3.Gateway Virtual Tape Library (VTL) – Backup and Archiving solution. Create tapes and send to S3. You can use existing backup applications like NetBackup, Backup Exec, and Veam etc.
Snowball
Next version of Import / Export Gateway
Can move upto petabyte-scale data., it can be 50tb t 80tb, comes with 256-bit encryption. You could accelerate moving large amounts of data into and out of AWS using portable storage devices for transport. Ship the storage device – no need to transfer over the internet. Problem arose with different types of disks
Snowball Standard
- Bigger than briefcase sized storage devices
- Petabyte scale data transport solution used to transfer data in/out of AWS
- Cost is 1/5th as compared to transfer via high speed internet.
- 80TB snowball available.
- Multiple layers of security to protect data.

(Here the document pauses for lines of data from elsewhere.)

Estimates, from a fitted model

For each compound: ML-estimated modulus of elasticity [GPa]; ML-estimated formation energy [eV/atom]
Pt0.84Ru0.16 220, 0.05
P0.05Cr0.95N0.97 430, -0.72
MoSn2 170, -0.05
GaCu2 130, -0.10
MgTm2Ge2 140, -0.80
Hf0.09Ti0.91 120, -0.04
MnGaPd2 100, -0.58
Cr2SbPO8 200, -2.20
phosphorus mononitride 140, -0.02
Cs3Tm4Rh3Se6O24 59, -1.91
Y5Mg5Fe4Si6Ge12 150, -0.48
Cr0.67In1.33O3 200, -2.08
SnAs2O7 110, -1.56
Ti0.585Zr0.065Ta0.11V0.24C 450, -0.83
Al12Fe 140, -0.11
Mo5Co3 290, -0.02
Ba3Zr2Se7 65, -1.94
FeRe 390, -0.01
HfCoFe 200, -0.36
TaN0.0594C0.9306 509, -0.74
NbCr2SbSe8 58, -0.62
EuNi3O0.0266C0.4174 130, -0.31
TaVYb2O8 190, -3.34
Pr3Sc10Tl3Sn6 100, -0.69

Output of a DFT surrogate for possibly hypothetical materials (not simulated directly).

| crystal | space group | case | theory | remark | formation energy with the Fermi level at midgap [eV] |
|---|---|---|---|---|---|
| ZnGa2O(BO3)2 | R-3c | O vacancy, in the growth that favours it most | ML-r2SCAN with HSE06 band edges | further charges may be stable | 1.42 |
Crystal; Symmetry; Theory; ε(0)
La₂Nb₂Tl₆SnP₂O₁₀; P-4m2; ML-r²SCANh; 24.4
C13H12N2O4S2; P-1; ML-r²SCAN and r²SCAN+rVV10; 4.21
Hf₃SiPb₄O₁₂; R3m; ML-HSE06 hybrid DFT; 63.2
Mn₃Zn₂O₈; P2₁/m; ML-r²SCAN+U and HSE06; 14.8
CuCoAlO4; Imma; ML-r²SCAN+U and HSE06; 9.5
Ca₂Ge₇O₁₆; P2/m; ML-r2SCAN meta-GGA; 11.4
Mg3CdO4; I4/mmm; ML-r²SCANh; 14.7
AsMo₂O₈; Cm; ML-r²SCAN+U and HSE06; 10.9
Sr₁₅As₆Se₄S₅; P2₁; ML-r²SCAN and r²SCAN+rVV10; 12.9
Rb₃CoCl₅; I4/mcm; ML-r²SCAN+U+rVV10 and HSE06; 5.65
Ag3AsS3; Pm-3; ML-r2SCAN meta-GGA; 11.2
RbEuO₂; R-3m; ML-PBEsol+U; 16.5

Ta5Ni6Rh [Fmm2] by ML-DFT-r2SCAN => resistivity times mean free path along best axis 12.4 ×10⁻¹⁶ Ω m²
C16H11Cl4CsO6 [P-1] by ML-r2SCAN+rVV10 shifted to the HSE06 gap => birefringence at long wavelengths 0.246
ZnInGaO3S [P1] by ML-r2SCAN and r2SCAN+rVV10 => electronic polarisability 13.5 Å³ per formula unit
Ba3SiN3 [Cmce] by ML-r2SCAN+rVV10 => density 5.30 g/cm³
Nd3MnGaSe7 [P63] by ML-DFT-r2SCAN (remark: 4f moments left out) => magnon bandwidth 36 meV
BaY2HfP2O11 [C2/c] by ML-DFT-r2SCAN => electron density of states mass 3.4 m_e
Y8Co10SbMo [Pm-3m] by ML-DFT-r2SCAN => sunlight absorbed by an opaque piece 48.1 %
V-ended V3Si(001)/Ni(111) interface by ML-r2SCAN+rVV10 => spacing 1.69 Å
Sr2YMn2AlO7 [Ima2] by ML-r2SCAN+U => highest longitudinal phonon frequency at gamma 827 cm-1
Sc8In2Cu7NiGe14Pd8 [P2/m] by ML-DFT-r2SCAN => reflectance (450 nm) 50.7 %
Sr6VSc(BO3)6 [R-3], absolute temperature 300 K by ML-DFT-r2SCAN => median free path (heat carriers) 21.7 nm
SrAu2GeSe3S [P1] by ML-r2SCAN+SOC => valence spin splitting coefficient α 0.3311 eV Å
ML-r²SCAN+rVV10 gives As2SeS2 (C2/m) an electron effective mass of 0.3 m_e. ML-r²SCAN with HSE06 band edges gives a substitutional zinc impurity at the scandium site in ScAlP2 (No. 122) (growth conditions most conducive to defect formation) (remark: further charges may be stable) an E_form (E_F at midgap) of 0.7 eV. ML-r²SCAN+rVV10 gives Be15H14ClP (No. 9) an effective mass of a hole (m*_h) of 3.2 m_e. ML-HSE gives Al2Pb3Se2O6 (No. 19) a high-frequency relative permittivity of 5.2. ML-r²SCAN with HSE06 band edges gives a substitutional chlorine impurity at the fluorine site in aluminium fluoride (No. 167) (growth conditions most conducive to defect formation) (remark: further charges may be stable) an E_form (E_F at midgap) of 1.3 eV. ML-r²SCAN+rVV10 predicts that monolayer SnS2 on HfTe2 has an unrelaxed separation energy per unit area of 0.2 J/m2. ML-r²SCAN+rVV10 gives C15 NdMg2(110) on a cubic SrN2O6(111) substrate (remark: this method failed a lab check) a W_sep of 4.6 J/m2. ML-HSE gives Mg4HgCd2ZnSb16 (I222) an estimated energy gap of 1.0 eV. ML-r²SCAN predicts that Rb3LiH4 (No. 65) has an effective mass of a hole (m*_h) of 1.5 m_e. ML-r²SCAN+rVV10 predicts that melt-quenched amorphous HfSiAlTiOx (Hf:Si:Al:Ti = 73:13:7:7) (remark: a learned potential made the glass) has a Young modulus of 134 GPa. ML-r²SCAN with HSE06 band edges gives F on S's site in Lu5GaS9 (P-1) (remark: further charges may be stable) a (1+/0) charge transition level above the VBM of 2.7 eV. ML-r²SCAN with HSE06 band edges gives a cesium antisite on the indium site in Cs2InCrF6 (No. 225) (growth conditions most conducive to defect formation) (remark: further charges may be stable) an E_form (E_F at midgap) of 0.3 eV.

| formula | symmetry | method | remark | predicted band gap [eV] |
|---|---|---|---|---|
| NaBrS4·H2S | C2/c, monoclinic | ML-HSE | - | 3.15 |
| MgSr5O6 | P63cm, hexagonal | ML-HSE | - | 4.45 |
| K3HgI5 | I4/mcm, tetragonal | ML-HSEsol | - | 2.65 |
| Ba2InBi2F | P212121, orthorhombic | ML-HSE | - | 0.87 |
| Sr2CaTi3O9 | P21/c, monoclinic | ML-DD-r2SCANH with spin-orbit coupling | - | 4.18 |
| Sr24Ra7NiO32 | R3m, rhombohedral | ML-PBE0 | - | 4.48 |
| Dy3NiGaS7 | P63, hexagonal | ML-G0W0 with spin-orbit coupling | 4f levels left out | 2.61 |
| Y28TeP14Se22 | C2/m, monoclinic | ML-HSE | - | 0.49 |
| Na2LiAl2GaS6 | P3m1, trigonal | ML-HSE | - | 2.60 |
| SiSF8 | R3m | ML-PBE0 | - | 8.16 |
| Ba2UO3N | Immm | ML-GW (G0W0 from r2SCAN) | - | 2.27 |
| CsInSb4 | Pnma, orthorhombic | ML-HSE | - | 0.77 |
| CaAl2As2O7 | R32, rhombohedral | ML-GW (G0W0 from r2SCAN) | - | 6.94 |
| CrNi2O6 | P42/mnm, tetragonal | ML-HSE | - | 0.00 |
| Ba2CaTiFeF13 | P-1, triclinic | ML-HSE | - | 5.22 |
| ZnP4 | P21/c, monoclinic | ML-GW (G0W0 from r2SCAN) | - | 0.82 |
| FeInIrS5 | P2/m, monoclinic | ML-HSE | - | 1.21 |
| Mg7Cd3Te10 | P-1, triclinic | ML-HSE | - | 2.65 |
| Na5PaO5 | C2/m, monoclinic | ML-HSE | - | 3.88 |
| La8Fe7AlO24 | P-1, triclinic | ML-HSE | - | 3.20 |
| CsCaIrCl6 | P312 | ML-HSE | - | 3.94 |
| Be3MoN4 | P-43m, cubic | ML-HSE | - | 3.62 |
| KBiCu2S3 | P-1, triclinic | ML-HSE | - | 1.53 |
| Nb5Ga5Ir3Ru5Pt2 | Imm2, orthorhombic | ML-HSE | - | 0.00 |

Recall that the ML-estimated specific electrical resistance of NaNb3Si3Pt5 is 300 μΩ cm.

# Surrogate-model predictions for real and hypothetical materials (not first-principles results)

ML-HSE06 gives BeAl2HfO6 [P21/c] a predicted direct gap E_g^dir of 6.90 eV.

ML-r2SCAN+rVV10 gives K2Cu2GeSe4 [P-4] a predicted direct gap E_g^dir of 1.00 eV.

ML-HSE06 gives Mg₃Zn₂In₂N₄O₂ [R3m] a predicted direct gap E_g^dir of 1.37 eV.

ML-HSE06 gives Y₃Ga₅HfO₁₄ [P321] a predicted direct gap E_g^dir of 5.51 eV.

ML-r2SCAN+rVV10 predicts that C₁₅H₁₂FP₃O₂ [P1̄] has a predicted direct gap E_g^dir of 3.69 eV.

ML-HSE06 gives Ba₃Si₃SnGe₂Se₁₂ [P1] a predicted direct gap E_g^dir of 2.51 eV.

ML-HSE06 gives PdSiSe [Pca2₁] a predicted direct gap E_g^dir of 0.89 eV.

ML-HSE06 predicts that CsK₂Sb₃As [P6₃/mmc] has a predicted direct gap E_g^dir of 0.74 eV.

ML-HSE06 gives Sb₂TeS₅ [P1̄] a predicted direct gap E_g^dir of 1.44 eV.

ML-HSE06 predicts that NaTbSe₂ [R3̄m] (remark: 4f levels left out) has a predicted direct gap E_g^dir of 3.61 eV.

ML-r²SCAN predicts that Mg6Y5Ti7S24 [P-3m1] has a predicted direct gap E_g^dir of 0.29 eV.

ML-HSE06 predicts that C₁₄H₁₂CuN₄O₄ [C2/c] has a predicted direct gap E_g^dir of 3.86 eV.

ML-r²SCAN predicts that Sr₃MgPb₂O₈ [P3̄m1] has a predicted direct gap E_g^dir of 1.99 eV.

ML-HSE06 predicts that C₉H₁₁NiO₆S [C2] has a predicted direct gap E_g^dir of 4.14 eV.

ML-HSE06 gives TmHCl₂ [P6₃/mmc] (remark: 4f levels left out) a predicted direct gap E_g^dir of 5.69 eV.

ML-HSE06 gives NdCuCl₄ [I4₁/a] (remark: 4f levels left out) a predicted direct gap E_g^dir of 4.05 eV.

ML-r2SCANh predicts that RbBiNiWO₆ [P2₁] has a predicted direct gap E_g^dir of 3.84 eV.

ML-r2SCAN+rVV10 predicts that Rb₄GaI₅ [I4/m] has a predicted direct gap E_g^dir of 3.49 eV.

ML-HSE06 predicts that Sr₅Ga₆O₁₄ [Cm] has a predicted direct gap E_g^dir of 4.53 eV.

ML-HSE06 gives Na3Ca4(PO4)3(TeO3) [P63] a predicted direct gap E_g^dir of 6.10 eV.

ML-r2SCAN+U+rVV10 predicts that ZnFePbF₆ [I4/mmm] has a predicted direct gap E_g^dir of 3.08 eV.

ML-HSE06 gives FrTl₂F₇ [Cmmm] a predicted direct gap E_g^dir of 3.77 eV.

ML-HSE06 gives Cu₂FeAlO₅ [P1] a predicted direct gap E_g^dir of 2.75 eV.

ML-r2SCAN+U predicts that FrFe₂F₇ [P2₁/m] has a predicted direct gap E_g^dir of 3.60 eV.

Estimates from a network trained on simulations for real and hypothetical materials (not simulated directly)

1. PbZr0.75Sn0.25O3/SrSnO3 on Ca0.5Pb0.5Zr0.5Ge0.5O3(001): an ML model of a dielectric-dependent hybrid+SOC (remark: this method failed a lab check) electron barrier from the first layer into the second -0.17 eV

Machine-learning estimates for known or invented materials (not first-principles results)

crystal & space group & functional & reflectance at 450 nm [%] \\
\hline
La$_2$Cu$_3$Ag$_2$ & C2/m, monoclinic & ML-r²SCAN & 47.2 \\
YVTiRu$_2$ & I-4m2, tetragonal & ML-r²SCAN & 53.9 \\
Pd$_4$GaSn$_5$ & C2/m, monoclinic & ML-r²SCAN & 61.7 \\
Mn3AlSi2 & P4mm & ML-r²SCAN & 48.3 \\
Mn5Zn8Ge8Pd5Rh2 & P4/nmm & ML-r²SCAN & 50.0 \\
Rh$_3$Ir$_2$ & P2$_1$/m, monoclinic & ML-r²SCAN & 77.5 \\
Sc$_3$CoNi & Imma, orthorhombic & ML-r²SCAN & 50.7 \\
Ba2RhAgN & P4/mmm & ML-r²SCAN & 44.6 \\
Mg$_3$Sc$_{13}$Te$_{16}$S$_2$ & C2/m, monoclinic & ML-r²SCAN & 33.1 \\
BaAuAl4Si2 & R-3m & ML-r²SCAN & 47.8 \\
Ca$_5$Ga$_4$Pd & P4/mmm, tetragonal & ML-r²SCAN & 49.1 \\
SrCa$_2$TaO & P-3m1, trigonal & ML-r²SCAN & 44.3 \\
Sr$_2$AlGe$_3$ & Cm, monoclinic & ML-r²SCAN & 46.6 \\
ScPd$_6$P$_4$ & P-6m2, hexagonal & ML-r²SCAN & 42.6 \\
Cu3Au2Zn8 & Cmmm & ML-r²SCAN & 66.9 \\
Cu$_4$NiB$_4$Pd$_{14}$Ru & P1, triclinic & ML-r²SCAN & 55.2 \\
Sc$_3$Ru$_3$Ga$_8$ & Immm, orthorhombic & ML-r²SCAN & 48.8 \\
Pt$_7$InB$_2$ & C222, orthorhombic & ML-r²SCAN & 53.2 \\
ReCo$_2$Pt & I4/mmm, tetragonal & ML-r²SCAN & 64.1 \\
Sr$_3$Au$_3$Zn & C2/m, monoclinic & ML-r²SCAN & 51.1 \\
Mg$_2$GeNb$_3$ & R-3m, rhombohedral & ML-r²SCAN & 53.5 \\
La$_3$TiNbRh$_3$N$_4$ & P-4m2, tetragonal & ML-r²SCAN & 42.5 \\
MgRh2Sb & Fm-3m & ML-r²SCAN & 42.3 \\
Ba$_2$RuIrN & P4/mmm, tetragonal & ML-r2SCAN+rVV10 & 45.3 \\
MoOsB$_4$ & P-6m2, hexagonal & ML-r²SCAN & 43.9 \\
Sc$_4$MoIr$_5$ & P4/mmm, tetragonal & ML-r²SCAN & 43.6 \\
VWAl6 & Cmmm & ML-r²SCAN & 51.3 \\
Y$_3$Mg$_3$PtAgZn & P-6, hexagonal & ML-r²SCAN & 58.6 \\
V$_2$TiIr$_3$Ge$_3$ & Fm-3m, cubic & ML-r²SCAN & 54.7 \\
Pd$_8$InTe$_2$ & C2/m, monoclinic & ML-r²SCAN & 51.3 \\
Ba$_2$IrGa$_3$ & P6$_3$/mmc, hexagonal & ML-r²SCAN & 45.5 \\
MnRh$_2$Ir & P4/mmm, tetragonal & ML-r²SCAN & 68.3 \\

ML estimates for possibly hypothetical materials (not calculations):

1. Al0.6875Ga0.3125As0.1875P0.8125/GaAsP (P fraction 0.4375) interface, pseudomorphic on GaP(001): ML-HSE06 with spin–orbit coupling (remark: this method failed a lab check) valence band step from the second layer to the first layer -0.68 eV
2. In0.125Ga0.875As0.125P0.875/Ge interface, pseudomorphic on GaAs(110): ML-HSE06 with spin–orbit coupling (remark: this method failed a lab check) conduction band step from the first layer to the second layer -0.22 eV
3. LaTaO4 (space group I41/a), interstitial La, in the growth that favours it most: ML-r²SCAN with HSE06 band edges (remark: further charges may be stable) E_form (E_F at midgap) 3.24 eV
4. Ba(BrO3)2·H2O (space group C2/c, #15): ML-HSE06 predicted energy gap 6.10 eV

Tamper resistant enclosure, 256-bit encryption
- Once data is transferred, AWS performs software erasure of Snowball appliance.
Snowball Edge
- 100 TB data transfer device which has onboard storage and compute capabilities.
- Move large amounts of data in and out of AWS, as a temporary storage tier for large local datasets.
- You can run Lambda functions.
- Devices connect to existing applications and infrastructure using standard storage interfaces.
- Snowball Edges can be clustered together to process your data on premise
Snowmobile
- Massive 45 foot long ruggedized shipping container, pulled by a truck.
- Petabyte or Exabyte of data that has to be transferred to AWS. 100 PB per snowmobile.
- You can use it for data center migration.
Using snowball – Import / Export S3. If using Glacier first need to import into S3 and then into Snowball.
S3 Transfer Acceleration
It utilizes the CloudFront Edge Network to accelerate uploads to S3. Instead of uploading directly to S3, you can use a distinct URL to upload directly to an edge location which will then transfer to S3 using Amazon’s backbone network.
The farther you are from S3 bucket region the higher is the improvement you can observe using S3 Transfer Acceleration. High cost for usage than standard S3 transfer rates.